Reputation: 311
I've been following a convolution neural network tutorial using Tensorflow from YouTube videos and the Tensorflow CNN tutorial on the MNIST data-set. I used these tutorials to create my own CNN on audio data. The goal is to identify the voice out of 33 speakers using CNN. The data has been wrangled already so that it's shape of the test set is (8404, 1, 500, 1) so that convolution can be applied. Each segment of audio is 500 long and there are 8404 samples in the test set. My problem is at the training step. I get the following error:
ValueError: Cannot feed value of shape (128, 1, 500, 1) for Tensor 'Placeholder:0', which has shape '(?, 500)'
I googled this ValueError and people have solved this by reshaping the batch_x to the expected dimensions. So I tried the following line of code:
batch_x = np.reshape(batch_x, [-1, 500])
I had no luck with this reshape. Has anyone delt with this problem? Below is the code.
import numpy as np
import tensorflow as tf
npzfile = np.load('saved_data_file_33.npz')
train_segs = npzfile['train_segs'] # Seg train data
train_labels = npzfile['train_labels'] # train labels
train_labels_1h = npzfile['train_labels_1h'] # One hot encoding for training data
epochs = 1
batch_size = 128
learning_rate = 0.01
classes = len(train_labels_1h[0,:]) # 33 classes
seg_size = len(test_segs[0,0,:,0]) # 500 long
x = tf.placeholder(tf.float32, [None, seg_size])
y = tf.placeholder(tf.float32)
# This section is initializing the weights and biases of each hidden layer and output layer with random values.

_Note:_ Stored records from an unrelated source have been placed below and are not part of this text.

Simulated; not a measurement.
{"molecule": "W(tBu)F5", "what": "The cross section and rate for the ionisation of (tert-butyl)pentafluorotungsten by electrons, with its polarisability, in the gas", "formula": "C4H9F5W", "ligands": {"tBu": "tert-butyl"}, "about": "Each species is calculated as one molecule in vacuum, in its lowest form found. Molecules are chosen to fill series, and some have never been made.", "series": ["The ions of WF5X, in the gas"], "method": {"structure": "The lowest form found of the neutral, a singlet, from starts that the learned potential OrbMol-v2 proposed. It was relaxed in ωB97X-D3(BJ), in PySCF.", "cross_section": "The binary-encounter-Bethe (BEB) model of Kim and Rudd (Phys. Rev. A 50, 3954), a formula with no fitted constant, on the binding and kinetic energies of Hartree–Fock orbitals from PySCF 2.15.1. Those are in def2-TZVP. The highest level is moved to ωB97M-V's vertical ionisation energy, and the others keep Hartree–Fock's, which are often too deep. The rates depend strongly on those levels, so they're rougher than the peak. It's the total over all the ions that a collision gives, but leaves out excitation followed by autoionisation. Atoms beyond Ne have that basis uncontracted, and SBKJC core potentials, after Huo and Kim (Chem. Phys. Lett. 319, 576). Ionisation from those cores is left out. With a transition metal, Hartree–Fock can settle in another electronic state than DFT's, which wasn't tested for here. Where a repeat of such a molecule found another state, the peak moved by up to 14%.", "dipole_and_polarisability": "ωB97M-V without its VV10 term, in PySCF, with all electrons in x2c-TZVPPall and diffuse functions. The polarisability is the electronic part alone, from the dipole in small static fields."}, "checks_against_measurements": ["On 1 measured peak cross section of a transition metal's compound, BEB is off by 0.30 Å² (2.0%), but that is too few to judge.", "The rates, and the cross sections away from the peak, aren't checked.", "On 16 measured polarisabilities (of hydrides, halides, three metallocenes and OsO4), ωB97M-V is off by a mean of 0.31 Å³ (3.6%), which passes the limit of 6% that was set beforehand, as do its trends. It had no case like this one, so this counts as unchecked."], "doubts": [], "vertical_ionisation_energy_eV": {"ωB97M-V": 10.32, "PBE0-D3(BJ)": 10.14, "r²SCAN-D4": 9.88, "B2GP-PLYP-D3(BJ)": 10.28}, "Hartree–Fock_orbitals_[binding_eV,kinetic_eV,electrons]": [[11.7, 45.4, 2, "moved to the ionisation energy"], [13.7, 34.4, 4], [14.7, 29.9, 2], [15.3, 30.8, 4], [16.6, 49.0, 4], [17.2, 41.1, 2], [17.2, 88.7, 2], [17.5, 77.1, 4], [18.1, 82.2, 6], [18.6, 80.4, 4], [19.0, 73.2, 2], [19.3, 64.2, 2], [20.0, 71.3, 4], [20.8, 73.0, 4], [21.4, 75.2, 2], [21.5, 41.4, 2], [26.2, 34.9, 4], [30.4, 35.1, 2], [42.7, 107.7, 6], [43.8, 103.5, 4], [60.2, 50.7, 6], [100.7, 37.1, 2], [306.4, 435.9, 8], [716.0, 1013.4, 10]], "BEB_cross_section_Å²": {"12 eV": 0.167, "15 eV": 0.623, "20 eV": 2.93, "30 eV": 8.57, "50 eV": 14.4, "70 eV": 16.6, "100 eV": 17.3, "200 eV": 15.2, "500 eV": 9.65, "1000 eV": 6.06}, "its_peak": {"eV": 99, "Å²": 17.3}, "BEB_rate_coefficient_for_Maxwellian_electrons_m³_per_s": {"kT = 2 eV": {"value": 1.2e-16, "with_the_methods'_highest_and_lowest_ionisation_energies": [1.2e-16, 1.4e-16]}, "kT = 3 eV": {"value": 1.3e-15, "with_the_methods'_highest_and_lowest_ionisation_energies": [1.3e-15, 1.4e-15]}, "kT = 5 eV": {"value": 1.2e-14, "with_the_methods'_highest_and_lowest_ionisation_energies": [1.2e-14, 1.2e-14]}, "kT = 10 eV": {"value": 8.2e-14, "with_the_methods'_highest_and_lowest_ionisation_energies": [8.2e-14, 8.3e-14]}}, "in_ωB97M-V": {"dipole_moment_D": 3.06, "mean_polarisability_Å³": 14.6}, "atoms_in_ωB97X-D3(BJ)_Å": "W 0.000 0.000 0.000; C 2.664 -1.089 -0.465; C 1.234 -1.657 -0.600; C 0.949 -2.008 -2.070; C 1.044 -2.896 0.272; H 2.921 -0.839 0.574; H 2.831 -0.202 -1.096; H 3.368 -1.867 -0.808; H 1.152 -1.169 -2.751; H -0.091 -2.333 -2.215; H 1.609 -2.844 -2.358; H 1.697 -3.704 -0.100; H 1.303 -2.706 1.322; H 0.005 -3.258 0.223; F 0.715 -0.478 1.643; F -1.404 0.610 1.058; F -1.335 -1.201 -0.498; F -0.146 0.636 -1.726; F 1.121 1.470 0.143", "run_times": ["ωB97X-D3(BJ) relaxations of a neutral species, with its vibrations, and its single points in four functionals and with spin–orbit coupling, and its ions at that structure, its Hartree–Fock orbitals and its dipole in small fields, in PySCF (19 atoms): 1,512 s on 16 vCPUs (AMD EPYC)."]}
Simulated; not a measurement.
{"formula": "Rb2CdNp3S8", "space_group": "Cm", "property": "electric field gradients and quadrupole couplings", "method": {"name": "r²SCAN+rVV10", "program": "dft", "known_error": "In our tests on 74 crystals, none a known magnet or with a U, 83 quadrupole couplings lay typically 10% from the measured ones, but small ones can be far off, and in four salts with nearly degenerate d orbitals Fe's Mössbauer splittings were mostly 1.6 to 3 times too large."}, "notes": ["The gradients are for atoms at rest. Vzz is the tensor's principal value of largest size. A coupling is the size of eQVzz/h, for the isotope's tabulated quadrupole moment Q (Stone, IAEA, INDC(NDS)-0833, 2021). A site's number counts its element's sites in the structure's order.", "Spin–orbit coupling is left out, which can move the gradients at and beside Np. In our tests it moved some heavy elements' by next to nothing, and Bi's in Bi₂Se₃ by over half.", "The gradients are those of the magnetic state, whose order, uneven filling of the orbitals or slight distortion can give a site a gradient or an asymmetry that the structure's symmetry forbids. Where it makes a site's atoms differ, the largest is given. An NQR line leaves out the hyperfine field of that order, which would split it.", "The remaining notes are on the crystal's structure and ground state.", "A partly filled 5f shell has several states in r²SCAN, and a calculation can end in one that is up to 0.1 eV per atom above the lowest, with another gap and another ranking of the magnetic orders. An order of the 5f electrons can distort a crystal far more here than it really does: in our tests it strained a cubic one by 3.5%.", "The ground state's moments on neptunium are the spins alone, without the orbital moments that spin–orbit coupling brings. The real moments on neptunium, and their order, may be quite different, or they may vanish.", "r²SCAN puts the filled 5f levels of neptunium too high and the empty ones too low, so the real gap may be much wider than r²SCAN's.", "r²SCAN+rVV10 can choose the wrong magnetic order, or give one to a crystal that really has none."], "caution": "Some of these results are doubtful; see the notes after them.", "values": {"sites": {"Rb1": {"Vzz_1e21_V_per_m2": -5.46, "asymmetry": 0.26, "Vzz_axis": "at 25° to its shortest bond (to S)", "isotope": "87Rb", "quadrupole_coupling_size_MHz": 17.6, "highest_NQR_line_MHz": 8.91}, "Rb2": {"Vzz_1e21_V_per_m2": -6.34, "asymmetry": 0.06, "Vzz_axis": "towards a neighbouring S", "isotope": "87Rb", "quadrupole_coupling_size_MHz": 20.5, "highest_NQR_line_MHz": 10.2}, "Cd": {"Vzz_1e21_V_per_m2": 8.05, "asymmetry": 0.8}, "Np1": {"Vzz_1e21_V_per_m2": null}, "Np2": {"Vzz_1e21_V_per_m2": null}, "S1": {"Vzz_1e21_V_per_m2": 1.04, "asymmetry": 0.93, "isotope": "33S", "quadrupole_coupling_size_MHz": 1.74, "highest_NQR_line_MHz": 0.988}, "S2": {"Vzz_1e21_V_per_m2": 3.38, "asymmetry": 0.31, "isotope": "33S", "quadrupole_coupling_size_MHz": 5.68, "highest_NQR_line_MHz": 2.88}, "S3": {"Vzz_1e21_V_per_m2": 3.86, "asymmetry": 0.18, "isotope": "33S", "quadrupole_coupling_size_MHz": 6.48, "highest_NQR_line_MHz": 3.26}, "S4": {"Vzz_1e21_V_per_m2": 0.81, "asymmetry": 0.31, "isotope": "33S", "quadrupole_coupling_size_MHz": 1.36, "highest_NQR_line_MHz": 0.689}, "S5": {"Vzz_1e21_V_per_m2": 1.4, "asymmetry": 0.47, "isotope": "33S", "quadrupole_coupling_size_MHz": 2.34, "highest_NQR_line_MHz": 1.21}, "S6": {"Vzz_1e21_V_per_m2": 3.67, "asymmetry": 0.18, "isotope": "33S", "quadrupole_coupling_size_MHz": 6.15, "highest_NQR_line_MHz": 3.09}}}, "structure": {"cell": {"a": 13.685, "b": 8.03, "c": 9.778, "beta": 124.69}, "sites": [["Rb", "2a", 0, 0, 0], ["Rb", "2a", 0.3183, 0, 0.0353], ["Cd", "2a", 0.5133, 0, 0.5436], ["Np", "2a", 0.0034, 0, 0.4848], ["Np", "4b", 0.2556, 0.2529, 0.491], ["S", "2a", 0.2471, 0, 0.6675], ["S", "2a", 0.2769, 0, 0.3258], ["S", "2a", 0.7378, 0, 0.6649], ["S", "2a", 0.762, 0, 0.3071], ["S", "4b", 0.019, 0.2351, 0.3062], ["S", "4b", 0.4964, 0.2721, 0.6855]], "relaxed_in": "r²SCAN+rVV10", "starting_structure": "a calculated one from the Alexandria database"}, "ground_state": {"method": "r²SCAN+rVV10", "program": "dft", "energy_above_hull_meV_per_atom": 76, "magnetic_order": "antiferromagnetic", "kind_of_order_is_decided_in_this_method": false}, "notes_on_the_results": {"notes": ["In 10²¹ V/m², Vzz comes out as −10.4 (asymmetry 0.95) at Np1 and +16.3 (asymmetry 0.52) at Np2. That isn't given as a value, since the f shell may be partly filled, and this calculation can't be relied on for which of its orbitals are filled.", "Where the asymmetry is near 1, Vzz's sign and axis say little.", "The remaining notes are on the crystal's structure and ground state.", "The crystal's relaxation began in space group R3m with 14 atoms in the primitive cell, and didn't keep that symmetry.", "The magnetic order is undecided, since the states that were compared may fill their orbitals differently.", "An earlier run with moments ended about 14 meV per atom below the ground state that is given, in a state of the electrons that the final runs didn't find again. So the crystal's energy is probably too high by about that, and the differences between its magnetic orders are in doubt."]}, "run_times": {"this_property": ["r²SCAN+rVV10 single point with electric field gradients (28 atoms, 50 k-points, spin-polarised): 16 min on 16 vCPUs (Intel Xeon)."]}}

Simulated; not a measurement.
{"formula": "MnAmSbO6", "space_group": "P-31c", "property": "electric field gradients and quadrupole couplings", "method": {"name": "r²SCAN+U (U = 1.7 eV on Mn)", "program": "dft", "known_error": "In our tests on 74 crystals, none a known magnet or with a U, 83 quadrupole couplings lay typically 10% from the measured ones, but small ones can be far off, and in four salts with nearly degenerate d orbitals Fe's Mössbauer splittings were mostly 1.6 to 3 times too large."}, "notes": ["The gradients are for atoms at rest. Vzz is the tensor's principal value of largest size. A coupling is the size of eQVzz/h, for the isotope's tabulated quadrupole moment Q (Stone, IAEA, INDC(NDS)-0833, 2021).", "Spin–orbit coupling is left out, which can move the gradients at and beside Am and Sb. In our tests it moved some heavy elements' by next to nothing, and Bi's in Bi₂Se₃ by over half.", "The remaining notes are on the crystal's structure and ground state.", "Nearly all the compounds of Am from which the hull is built are copies of like elements' compounds, so a missing competing phase is likelier than usual.", "A partly filled 5f shell has several states in r²SCAN, and a calculation can end in one that is up to 0.1 eV per atom above the lowest, with another gap and another ranking of the magnetic orders. In our tests against measurement, r²SCAN bound trivalent americium too weakly, by about 0.8 eV for each Am atom, and tetravalent by 0.4. So it can make americium divalent where it really isn't.", "The ground state's moments on americium are the spins alone, without the orbital moments that spin–orbit coupling brings. In trivalent americium, the usual kind, the orbital moment cancels the spin, so americium may really have no moment.", "r²SCAN puts the filled 5f levels of americium too high and the empty ones too low, so the real gap may be much wider than r²SCAN's, as it was by 1.5 to 2 eV in our tests of three dioxides.", "The ground state's two gaps alone don't show whether spin–orbit coupling has inverted the bands.", "With spin–orbit coupling a gap in r²SCAN+U is usually too narrow, unless the bands are inverted, so it needn't be nearer the real one than the gap without.", "r²SCAN+U can choose the wrong magnetic order, or give one to a crystal that really has none."], "caution": "The crystal's structure or ground state is in some doubt; see the notes after the results.", "values": {"sites": {"Mn": {"Vzz_1e21_V_per_m2": 0.39, "asymmetry": 0.46, "isotope": "55Mn", "quadrupole_coupling_size_MHz": 3.15, "highest_NQR_line_MHz": 0.909}, "Am": {"Vzz_1e21_V_per_m2": null}, "Sb": {"Vzz_1e21_V_per_m2": 4.18, "asymmetry": 0.22, "Vzz_axis": "at 60° to its shortest bond (to O)", "isotope": "121Sb", "quadrupole_coupling_size_MHz": 54.8, "highest_NQR_line_MHz": 16.3}, "O": {"Vzz_1e21_V_per_m2": -8.31, "asymmetry": 0.53, "isotope": "17O", "quadrupole_coupling_size_MHz": 5.14, "highest_NQR_line_MHz": 1.47}}}, "structure": {"cell": {"a": 5.113, "c": 10.132}, "sites": [["Mn", "2c", "1/3", "2/3", 0.25], ["Am", "2b", 0, 0, 0], ["Sb", "2d", "2/3", "1/3", 0.25], ["O", "12i", 0.0099, 0.3724, 0.1435]], "relaxed_in": "r²SCAN+U (U = 1.7 eV on Mn)", "starting_structure": "a guess, made by putting other elements into another crystal's structure, with its cell estimated from like compounds, by learned potentials and a fit to DFT's volumes"}, "ground_state": {"method": "r²SCAN+U", "program": "dft", "energy_above_hull_meV_per_atom": 18, "magnetic_order": "ferromagnetic"}, "notes_on_the_results": {"notes": ["In 10²¹ V/m², Vzz comes out as −20.1 (asymmetry 0.62) at Am. That isn't given as a value, since the f shell may be partly filled, and this calculation can't be relied on for which of its orbitals are filled.", "By Löwdin's projections, Sb's p orbital along the axis of Vzz holds 0.57 electrons, and the two across it 0.59 each on average. These counts move charge from anions to cations, so they compare only between sites with like neighbours, and to about 0.03 electron. In our tests an imbalance of under 0.2 electron followed the gradient poorly.", "The gradients are those of the magnetic state, whose order, uneven filling of the orbitals or slight distortion can give a site a gradient or an asymmetry that the structure's symmetry forbids. Where it makes a site's atoms differ, the largest is given. Vzz runs from −8.31 to −7.80 at O. An NQR line leaves out the hyperfine field of that order, which would split it.", "The remaining notes are on the crystal's structure and ground state.", "A distortion to a lower symmetry strains the crystal by up to 0.8% and shifts atoms by up to 0.03 Å, which is averaged out in the structure that is given.", "The electrons with a U may settle in several states, and this is the lowest that a search found in this cell."]}, "run_times": {"this_property": ["r²SCAN+U single point with electric field gradients (18 atoms, 180 k-points, spin-polarised): 37 s on 16 vCPUs (AMD EPYC).", "r²SCAN+U single point (18 atoms, 180 k-points, spin-polarised): 43 s on 16 vCPUs (AMD EPYC).", "Together these used 21 vCPU-minutes."]}}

# These values are stores in a dict for easy access.
weights = {"conv1" : tf.Variable(tf.random_normal([5, 5, 1, 32])),
"conv2": tf.Variable(tf.random_normal([5, 5, 32, 64])),
"fc_layer": tf.Variable(tf.random_normal([1*125*64, 1024])),
"output": tf.Variable(tf.random_normal([1024, classes]))
}
biases = { "b_c1" : tf.Variable(tf.random_normal([32])),
"b_c2" : tf.Variable(tf.random_normal([64])),
"b_fc" : tf.Variable(tf.random_normal([1024])),
"output": tf.Variable(tf.random_normal([classes]))
}
reshapedX = tf.reshape(x, [-1, 1, 500, 1])
conv1 = tf.nn.conv2d(reshapedX, weights["conv1"], strides = [1, 1, 1, 1], padding = "SAME")
conv1 = tf.nn.relu(conv1 + biases["b_c1"])
conv1 = tf.nn.max_pool(conv1, ksize = [1, 1, 2, 1], strides = [1, 1, 2, 1], padding = "SAME")
conv2 = tf.nn.conv2d(conv1, weights["conv2"], strides = [1, 1, 1, 1], padding = "SAME")
conv2 = tf.nn.relu(conv2 + biases["b_c2"])
conv2 = tf.nn.max_pool(conv2, ksize = [1, 1, 2, 1], strides = [1, 1, 2, 1], padding = "SAME")
fc = tf.reshape(conv2, [-1, 1*125*64])
fc = tf.nn.relu(tf.matmul(fc, weights["fc_layer"]) + biases["b_fc"])
output_layer = tf.matmul(fc, weights["output"]) + biases["output"]
cross_entropy = tf.reduce_mean(
tf.nn.softmax_cross_entropy_with_logits(labels=y, logits=output_layer))
train_step = tf.train.AdamOptimizer(1e-4).minimize(cross_entropy)
correct_prediction = tf.equal(tf.argmax(output_layer, 1), tf.argmax(y, 1))
accuracy = tf.reduce_mean(tf.cast(correct_prediction, tf.float32))
with tf.Session() as sess:
sess.run(tf.global_variables_initializer())
for i in range(epochs):
j = 0
while j < len(train_segs):
start = i
end = i + batch_size
batch_x = np.array(train_segs[start:end])
batch_y = np.array(train_labels[start:end])
#batch_x = np.reshape(batch_x, [-1, 500]) # reshape for x input. s
train_accuracy = accuracy.eval(feed_dict={x: batch_x, y: batch_y})
print('step %d, training accuracy %g' % (i, train_accuracy))
train_step.run(feed_dict={x: batch_x, y: batch_y})
print('test accuracy %g' % accuracy.eval(feed_dict={
x: train_segs, y: train_labels}))
Upvotes: 0
Views: 43
Reputation: 824
It looks like you want to remove dimensions of size 1 from train_segs
. You can use train_segs = np.squeeze(train_segs)
for this.
Also, I think you're using the wrong brackets for np.reshape
, so np.reshape(batch_x, (-1, 500))
might have worked. In general you need to be careful with reshape
functions, because the order of your elements might not end up the way you expect.
Upvotes: 1